- **Text under study**
We know the non-standard amino acids that need to be integrated into the mix.
Note
While mobius does not do scaffold hopping on its own, you could define multiple scaffolds to be explored during the optimization (see Design Protocol).
To simulate a closed-loop Design-Make-Test optimization cycle, we’re going to use the FindMe emulator. This clever tool works by setting up a target sequence—in this case, the sequence we defined earlier—and a kernel function, specifically the Tanimoto kernel, to evaluate our distance from the target. The end goal? To unearth the target sequence.
Since we’re employing the Tanimoto metric, scores will range from 0 (indicating a completely different sequence) to 1 (indicating an identical sequence).
# Here we use the (folded) MinHashed Fingerprint method
mhfp = MHFingerprint(input_type='helm', dimensions=4096, radius=3)
kernel = TanimotoSimilarityKernel()
# Here we define the FindMe emulator
fm = FindMe(target, input_type='helm', kernel=kernel, transform=mhfp)

- **What you need to do**
From the text on the FindMe emulator above, list every keyword argument set in the call to MHFingerprint, along with its value.

- **Records provided**
Simulation summary

formula  space group  method  remark  result
Ag2In  Pmmn  DFT-PBEsol  -  volume 18 Å³ per atom
lanthanum yttrium oxide  No. 10  GAM  -  formation energy -3.0 eV per atom
Cu3Ir  No. 139  PET-MAD-S 1.6 (machine-learned potential)  -  volume 12 Å³ per atom
Ag2ZnSiS4  Pc  DFT-r2SCAN  -  lowest optical phonon at the zone centre (negative if imaginary) 34.10 cm⁻¹; mean electronic relative permittivity 5.806; long-wavelength refractive index (mean over directions) 2.410
CaIrB  P-6m2  N12  -  formation energy -0.4 eV per atom
Sn2TeSe6  No. 162  PBEsol+D3(BJ)  -  volume 24 Å³ per atom
RuPtCuAl3  No. 139  DFT-HSE06  doubtful: the cell and its end members may not have kept one structure  energy of mixing from Ru2CuAl3 and Pt2CuAl3 in the P4/mmm structure -36.94 meV/atom
SnSi5  I-4m2  GFN1-xTB (tight binding)  -  volume 23 Å³ per atom
CsLaSSe  No. 160  DFT-r2SCAN  -  calculated smallest direct gap 2.890 eV
CSi3  No. 63  DFT-PBEsol  -  density of states within about 0.2 eV of the Fermi level 0.217 states/eV per atom
AgInSeS  Pm  DFT-PBEsol  -  longitudinal speed of sound in a polycrystal 3.639 km/s; transverse speed of sound in a polycrystal 1.556 km/s; elastic Debye temperature 177.3 K
Ta3Pd2  No. 139  DFT-HSE06  -  lowest optical phonon at the zone centre (negative if imaginary) 102.1 cm⁻¹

First-principles data

crystal, space group, case, functional, remark, result, lab value
Y2C electride, -, -, BEEF-vdW, -, mean atomic volume 22.9 Å^3/atom, volume 22.71 Å³/atom (diffraction)
In2Al2PSb3, P3m1, -, rMS-RPBEl, -, mean atomic volume 30.4 Å^3/atom, -
Ca2Y4SO7, R3m, -, WC, doubtful: it includes the strain energy of another functional's geometry, heat of formation -3.24 eV atom⁻¹, -
HfRuAl2, F-43m, on the lattice of TiRuAl2, WC, -, calculated minimum vertical band gap 0.239 eV, -
eta-Mn3N2, I4/mmm, +1.5% biaxial strain in the (001) plane, TM, -, calculated band-gap energy 0.00 eV, -
In4PAs2Sb, P-42m, -, SCAN, doubtful: it includes the strain energy of another functional's geometry, heat of formation -0.27 eV atom⁻¹, -
LuGaF6, R-3, -, HSE06, -, frequency of the lowest Γ-point optical mode (negative values denote imaginary frequencies) 39.83 cm^-1, -
Zn4TeSe3, Cm, -, MACE-MPA-0 (machine-learned potential), doubtful: this method may have relaxed the cell to another structure than the given one, mean atomic volume 28.8 Å^3/atom, -
YGaN2, P2/m, -, PET-MAD-S 1.6 (machine-learned potential), -, incompressibility 175 GPa, -
MgAl2ZrO6, P-3m1, -, r2SCAN, -, mean atomic volume 10.6 Å^3/atom, -
La2SbSe, C2/m, -, r2SCAN+D3(BJ), -, mean atomic volume 31.5 Å^3/atom, -
MgTaZn, P4/nmm, -, HISS+SOC, -, calculated band-gap energy 0.00 eV, -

1. MoB2 [No. 194]: DFT (r2SCAN) near-Fermi-level density of states (DOS, window half-width ≈ 0.4 eV) 0.272 states/eV per atom
2. HfPb5C3Ge3 [P3m1], at 8 GPa: DFT (PBE) near-Fermi-level density of states (DOS, window half-width ≈ 0.4 eV) 0.415 states/eV per atom
3. TiTa2NbO8 [Immm]: DFT (LDA) near-Fermi-level density of states (DOS, window half-width ≈ 0.4 eV) 0.529 states/eV per atom
4. Ti3NbO8 [No. 21], -1% isotropic strain within the (001) plane: DFT (PBE) (remark: doubtful) near-Fermi-level density of states (DOS, window half-width ≈ 0.4 eV) 0.343 states/eV per atom, DOS spin polarization near EF 18.46 %
5. In6GaP5As2 [I4mm]: LAK near-Fermi-level density of states (DOS, window half-width ≈ 0.4 eV) 0.383 states/eV per atom
6. IrWO4 [No. 47], ε = +1% along [100], all other strain components zero: vdW-DF-cx near-Fermi-level density of states (DOS, window half-width ≈ 0.4 eV) 0.483 states/eV per atom
7. Fe2Co6NiSi3 [I4/mmm], +2% uniaxial strain along [100], other dimensions held: vdW-DF-cx near-Fermi-level density of states (DOS, window half-width ≈ 0.4 eV) 0.920 states/eV per atom, DOS spin polarization near EF -45.17 %, maximum spin magnetic moment on a single atom 2.778 μB
8. NiSrO2 [No. 63], alternating spin-up and spin-down (100) planes: DFT (LDA) near-Fermi-level density of states (DOS, window half-width ≈ 0.4 eV) 0.457 states/eV per atom, maximum spin magnetic moment on a single atom 0.186 μB
9. Ir4Ti2ZrHfSi4 [No. 6], shear strain of +4.5% between the [100] and [010] directions: RPBE near-Fermi-level density of states (DOS, window half-width ≈ 0.4 eV) 0.602 states/eV per atom
10. Nb7TaC8 [No. 10], +2% isotropic strain within the (001) plane: DFT (PBEsol) near-Fermi-level density of states (DOS, window half-width ≈ 0.4 eV) 0.367 states/eV per atom, strain energy Es 16.24 meV atom⁻¹, mean in-plane stress (negative in compression) 11.59 GPa
11. MoWNb2Se8 [No. 44], +3% isotropic strain within the (010) plane: PBE+D3(BJ) (remark: doubtful) near-Fermi-level density of states (DOS, window half-width ≈ 0.4 eV) 0.400 states/eV per atom
12. Nb3TaO8 [No. 47], +0.5% isotropic strain within the (001) plane: DFT (PBEsol) near-Fermi-level density of states (DOS, window half-width ≈ 0.4 eV) 0.472 states/eV per atom, strain energy Es 0.914 meV atom⁻¹, mean in-plane stress (negative in compression) 2.920 GPa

DFT results

[r2SCAN+rVV10 with HSE06 band edges] Ta2B(101) on a ScAlN2(100) [wurtzite (11-20)] substrate (remark: this method failed a lab check: a barrier's change between two metals on one substrate): electron barrier height = 1.70 eV, hole barrier height = 2.51 eV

- **Solution**
- input_type: 'helm'
- dimensions: 4096
- radius: 3